Exercise objective.
Answer these from the passage on earnings per common share below.
(a) What was the weighted average number of common and common equivalent shares outstanding for 1997 on a diluted basis?
(b) What primarily caused the yearly increases in the weighted average number of common shares outstanding?
(c) In what year did the Company adopt SFAS 128?

Earnings per common share are based on the weighted average number of
common and common equivalent shares outstanding for 1997 of 33,421,000
(38,064,000 on a diluted basis), compared to 33,203,000 (37,920,000 on a diluted
basis) for 1996 and 32,893,000 (33,490,000 on a diluted basis) for 1995. The
yearly increases in the weighted average number of common shares outstanding
resulted primarily from the issuance of shares of Common Stock upon the exercise
of stock options pursuant to the Company's stock option plans. Earnings per
common share computations on a diluted basis primarily reflect additional common
shares issuable upon the assumed conversion of the Company's 5 1/2% Convertible
Subordinated Notes, due 2004 (the "2004 Notes") in 1996 and 1997 (the only
convertible securities of the Company that were dilutive during the applicable
periods) and the elimination of related interest requirements, as adjusted for
applicable federal income taxes. In addition, the number of common shares
outstanding in the diluted computation is also adjusted, in accordance with the
Financial Accounting Standards Board's Statement of Financial Accounting
Standards No. 128 ("SFAS 128"), to include dilutive shares that are assumed to
have been issued by the Company in connection with options exercised during the
year, less treasury shares that are assumed to have been purchased by the
Company from the option proceeds. SFAS 128 was adopted by the Company in 1997,
resulting in a restatement of the earnings per share calculations for 1996,
1995, and all preceding years.

Raw data.
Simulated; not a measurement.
{"layers_of": "CH", "formula": "CH", "series": "Only the coverage changes.", "face": "MnP-type RhSi(011)", "about": "Part of a network of reactions for the thermal atomic layer deposition of RhSi on itself. The slab was cut from the crystal at rev-vdW-DF2's lattice (a = 5.570, b = 3.107, c = 6.393 Å), and is 7.0 Å thick, with its lowest 50% of atoms held and Si outermost. In rev-vdW-DF2 it had the lowest surface energy of 38 endings of 9 low-index faces that aren't polar, each in its smallest cell, at chemical potentials midway between those of the film's equilibria with its two neighbouring solids. In rev-vdW-DF2's tests of this slab with Cl, CO and an adatom, a finer k-mesh than the energies' moved an energy of adsorption by up to 0.02 eV (1.2%), and more held layers by 0.05 eV (3.8%), where the percentages are of those energies' mean size. The film is taken to be this form of the crystal, though it may grow in another, or be amorphous.", "method": "Plane-wave PAW DFT in our DFT code. rev-vdW-DF2 made the structures and vibrations, from starts that learned potentials proposed, and r²SCAN+rVV10, optB88-vdW and RPBE are single points on those structures. optB88-vdW is close kin to rev-vdW-DF2, so their agreement shows little. RPBE has no dispersion, so it binds large fragments too weakly, to the slab and to each other. A star marks what is adsorbed. Energies are electronic, with no zero-point energy unless they say so. PET-MAD ran with D3 dispersion. The slab is Rh48Si48, with its lowest 48 atoms held, in a cell of 1.58 nm² by 22.5 Å, with a dipole correction. Its k-mesh is 2×2 shifted for structures and 2×2 shifted for energies, which are extrapolated from a Gaussian smearing of 0.2 eV. Each energy had a search for lower electronic states. rev-vdW-DF2's also tested for a magnet, and the other methods have spin only where it found one. Each layer is the lowest that was found with every copy whole and touching the slab, and with no atom of the slab over about 1.8 Å from its site. It has to repeat with the cell, so an order that doesn't fit is missed. Copies may not come within bonding distance, of about 1.25 single bonds, except by metal, Si or B atoms, or as bare P. Nothing here tests a layer against breaking up, or against a compound of the film.", "known_errors": ["Against 9 binding energies of H, O and small molecules on Ru, Rh and Ir, derived from measurements, the mean absolute error was 0.33 eV (29% of the mean size) in rev-vdW-DF2, 0.49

Completed task.
(a) 38,064,000
(b) The issuance of shares of Common Stock upon the exercise of stock options under the Company's stock option plans
(c) 1997